Use the quilters' post of February 19, 2013 to answer these:
(a) Who quilted the panel in the very last picture of Show and Tell?
(b) On what dates is Quilt Fest held, and where?
(c) What makes the marks of Pilot Frixion Pens re-appear?
=== SELECTED EXCERPT ===
Tuesday, February 19, 2013

February Round Tuits and Show & Tell

Did you know that quilters are extra-"straw" kissable?

Deonne (top), Cynthia (bottom left), and Teresa (bottom right) all got around to finishing a few projects.  The picture of Deonne's cross-stitched cloth does not do it justice!

And check out all the eye-candy we enjoyed this month during Show and Tell:

*Note that the very last picture (bottom right) is a panel quilted by Crystal's 10-year-old daughter!

February Meeting in Review

  • March 7: Utah Quilt Guild Area Meeting
  • March 16:  National Quilting Day (Sew-In, Luncheon, & Demos from 9 a.m. - 3 p.m. at St. Johns The Baptist Gathering Place - 300 E 11800 S, Draper)
  • March 19:  Tooele County Quilters monthly meeting (remember to bring your  completed apple, birdhouse, bee, beehive, and embroidered blocks for our "All Things Utah" quilt)
  • June 6-8:  Wild Horse Festival at Deseret Peak (please donate home-made items to sell; more information will be provided soon regarding the quilt show and prizes available at this event)
  • October 8-12: Quilt Fest at the Zermatt in Midway
  • November 4-8:  Holiday Quilt Show at Little America (where our "All Things Utah" quilt will be auctioned)

Library Book of the Month:  
Patchwork Sassaman Style:  Recipes for Dazzling  Quilts

Tips of the Month:

Pilot Frixion Pens:  The ink is thermo-sensitive, and is removable by erasing/friction (because friction generates heat). The little nubs at the end of the pens are the erasers. The marks will re-appear when put into the freezer, but will wash out easily with a light hand-washing using a little bit of liquid hand soap or dish soap.
=== GIVEN ENTRIES ===
Relaxed structures: Al5P4Sb

One point defect at a time was put into Al5P4Sb: P vacancy (site 3 of 4); P interstitial. The perfect cell has 30 atoms. Its lattice was held, and the atoms relaxed.

Al5P4Sb (Cm), relaxed in r2SCAN:
{"group": "Cm", "cell": {"a": 6.869, "b": 3.966, "c": 16.41, "beta": 98.02}, "sites": [["Al", "2a", 0.0999, 0.5, 0.7998], ["Al", "2a", 0.2025, 0, 0.6075], ["Al", "2a", 0.3052, 0.5, 0.4154], ["Al", "2a", 0.3945, 0, 0.1836], ["Al", "2a", 0.4974, 0.5, 0.9922], ["P", "2a", 0.0512, 0.5, 0.6536], ["P", "2a", 0.1538, 0, 0.4613], ["P", "2a", 0.346, 0, 0.038], ["P", "2a", 0.4487, 0.5, 0.846], ["Sb", "2a", 0.2508, 0.5, 0.2526]]}

Al5P4Sb (started in Cm), relaxed in PBEsol (doubtful: it relaxed to a cell whose proportions differ from the given one's by over 8%):
{"group": "R3m", "cell": {"a": 3.953, "c": 48.736}, "sites": [["Al", "3a", 0, 0, 0.2026], ["Al", "3a", 0, 0, 0.3943], ["Al", "3a", 0, 0, 0.5999], ["Al", "3a", 0, 0, 0.8053], ["Al", "3a", 0, 0, 0.9972], ["P", "3a", 0, 0, 0.1539], ["P", "3a", 0, 0, 0.3458], ["P", "3a", 0, 0, 0.5512], ["P", "3a", 0, 0, 0.9486], ["Sb", "3a", 0, 0, 0.7511]]}

A neutral P vacancy (site 3 of 4) in Al5P4Sb (Cm), 30-atom cell, relaxed in r2SCAN:
29
Lattice="0 -6.8686 0 5.9484 3.4343 0 -1.9828 1.1448 16.2494" pbc="T T T"
Al -0.002 -6.835 0.198
Al 1.952 -3.45 0.198
Al 3.987 -0.013 0.195
P 1.933 -3.456 2.591
P 3.999 -0.019 2.586
P -0.006 0.054 2.591
Al 1.977 -1.141 3.258
Al 3.96 2.293 3.258
Al -0.013 -4.572 3.619
P 1.986 -1.146 5.614
P 3.969 2.287 5.614
Al 0.004 -2.355 6.249
Al 4.024 -2.26 6.249
Al 1.948 1.165 6.268
P 0.003 -2.325 8.655
P 3.998 -2.275 8.655
P 1.963 1.156 8.667
Al 1.998 -3.429 9.423
Al 0.003 -0.016 9.423
Al 3.963 0.002 9.436
Sb 1.989 -3.431 12.107
Sb 0 -0.007 12.107
Sb 3.96 0.003 12.128
Al 0.007 -4.583 13.27
Al 1.976 -1.149 13.286
Al 3.966 2.298 13.286
P 0.012 -4.586 15.658
P 1.965 -1.152 15.668
P 3.963 2.309 15.668

A neutral P vacancy (site 3 of 4) in Al5P4Sb (Cm), 30-atom cell, relaxed in PBEsol (doubtful: it relaxed to a cell whose proportions differ from the given one's by over 8%):
29
Lattice="0 -6.8463 0 5.9291 3.4232 0 -1.9764 1.1411 16.2452" pbc="T T T"
Al 0 -6.807 0.221
Al 1.942 -3.442 0.221
Al 3.979 -0.015 0.219
P 1.916 -3.453 2.612
P 3.999 -0.027 2.608
P -0.004 0.067 2.612
Al 1.971 -1.139 3.268
Al 3.948 2.285 3.268
Al -0.01 -4.558 3.689
P 1.978 -1.144 5.622
P 3.956 2.282 5.622
Al 0.002 -2.397 6.209
Al 4.053 -2.226 6.209
Al 1.895 1.188 6.223
P 0.002 -2.322 8.626
P 3.988 -2.264 8.626
P 1.954 1.154 8.635
Al 1.994 -3.417 9.391
Al 0.003 -0.018 9.391
Al 3.947 0.003 9.409
Sb 1.985 -3.418 12.084
Sb 0 -0.01 12.084
Sb 3.945 0.005 12.112
Al 0.009 -4.569 13.279
Al 1.967 -1.147 13.301
Al 3.953 2.293 13.301
P 0.016 -4.574 15.665
P 1.955 -1.151 15.68
P 3.95 2.306 15.68

A neutral P interstitial in Al5P4Sb (Cm), 30-atom cell, relaxed in r2SCAN:
31
Lattice="0 -6.8686 0 5.9484 3.4343 0 -1.9828 1.1448 16.2494" pbc="T T T"
Al 1.909 -3.49 0.135
Al 3.942 -0.052 0.223
Al 5.91 3.343 0.161
P 1.918 -3.472 2.499
P -0.05 -0.06 2.516
P 3.92 -0.052 2.563
Al 3.897 2.245 3.248
Al -0.04 -4.637 3.255
Al 1.92 -1.188 3.256
P -0.061 -4.626 5.612
P 1.891 -1.169 5.604
P 3.87 2.252 5.607
Al -0.089 -2.327 6.307
Al 3.875 -2.313 6.286
Al 1.905 1.102 6.397
P 3.852 -2.311 8.622
P -0.108 -2.328 8.661
P 1.885 1.089 8.798
Al 1.885 -3.441 9.366
Al -0.166 -0.049 9.397
Al 3.906 -0.066 9.453
Sb 1.966 -2.97 11.963
Sb -0.767 0.159 11.974
Sb 4.449 -0.128 12.094
P 1.712 0.754 12.358
Al 3.506 2.082 13.266
Al 0.423 -4.59 13.441
Al 2.35 -1.032 13.51
P 3.888 2.221 15.612
P -0.02 -4.644 15.725
P 1.955 -1.211 15.777

A neutral P interstitial in Al5P4Sb (Cm), 30-atom cell, relaxed in PBEsol (doubtful: it relaxed to a cell whose proportions differ from the given one's by over 8%):
31
Lattice="0 -6.8463 0 5.9291 3.4232 0 -1.9764 1.1411 16.2452" pbc="T T T"
Al 1.893 -3.488 0.125
Al 5.873 3.329 0.157
Al 3.919 -0.058 0.254
P 1.909 -3.468 2.489
P -0.057 -0.064 2.513
P 3.902 -0.058 2.587
Al -0.039 -4.629 3.259
Al 1.906 -1.193 3.256
Al 3.879 2.237 3.253
P -0.06 -4.614 5.617
P 1.882 -1.168 5.606
P 3.853 2.243 5.614
Al -0.09 -2.32 6.306
Al 3.861 -2.308 6.284
Al 1.896 1.094 6.4
P 3.843 -2.312 8.628
P -0.107 -2.326 8.665
P 1.877 1.074 8.804
Al 1.88 -3.443 9.363
Al -0.164 -0.057 9.411
Al 3.891 -0.073 9.449
Sb 1.949 -2.909 11.969
Sb -0.806 0.178 11.993
Sb -1.405 -3.495 12.075
P 1.735 0.756 12.211
Al 3.442 2.067 13.288
Al 0.466 -4.629 13.446
Al 2.402 -0.956 13.507
P 3.857 2.204 15.618
P -0.027 -4.647 15.72
P 1.932 -1.197 15.761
===
• SOLUTION FOR THIS EXERCISE:
(a) Crystal's 10-year-old daughter.
(b) October 8-12, at the Zermatt in Midway.
(c) Being put into the freezer.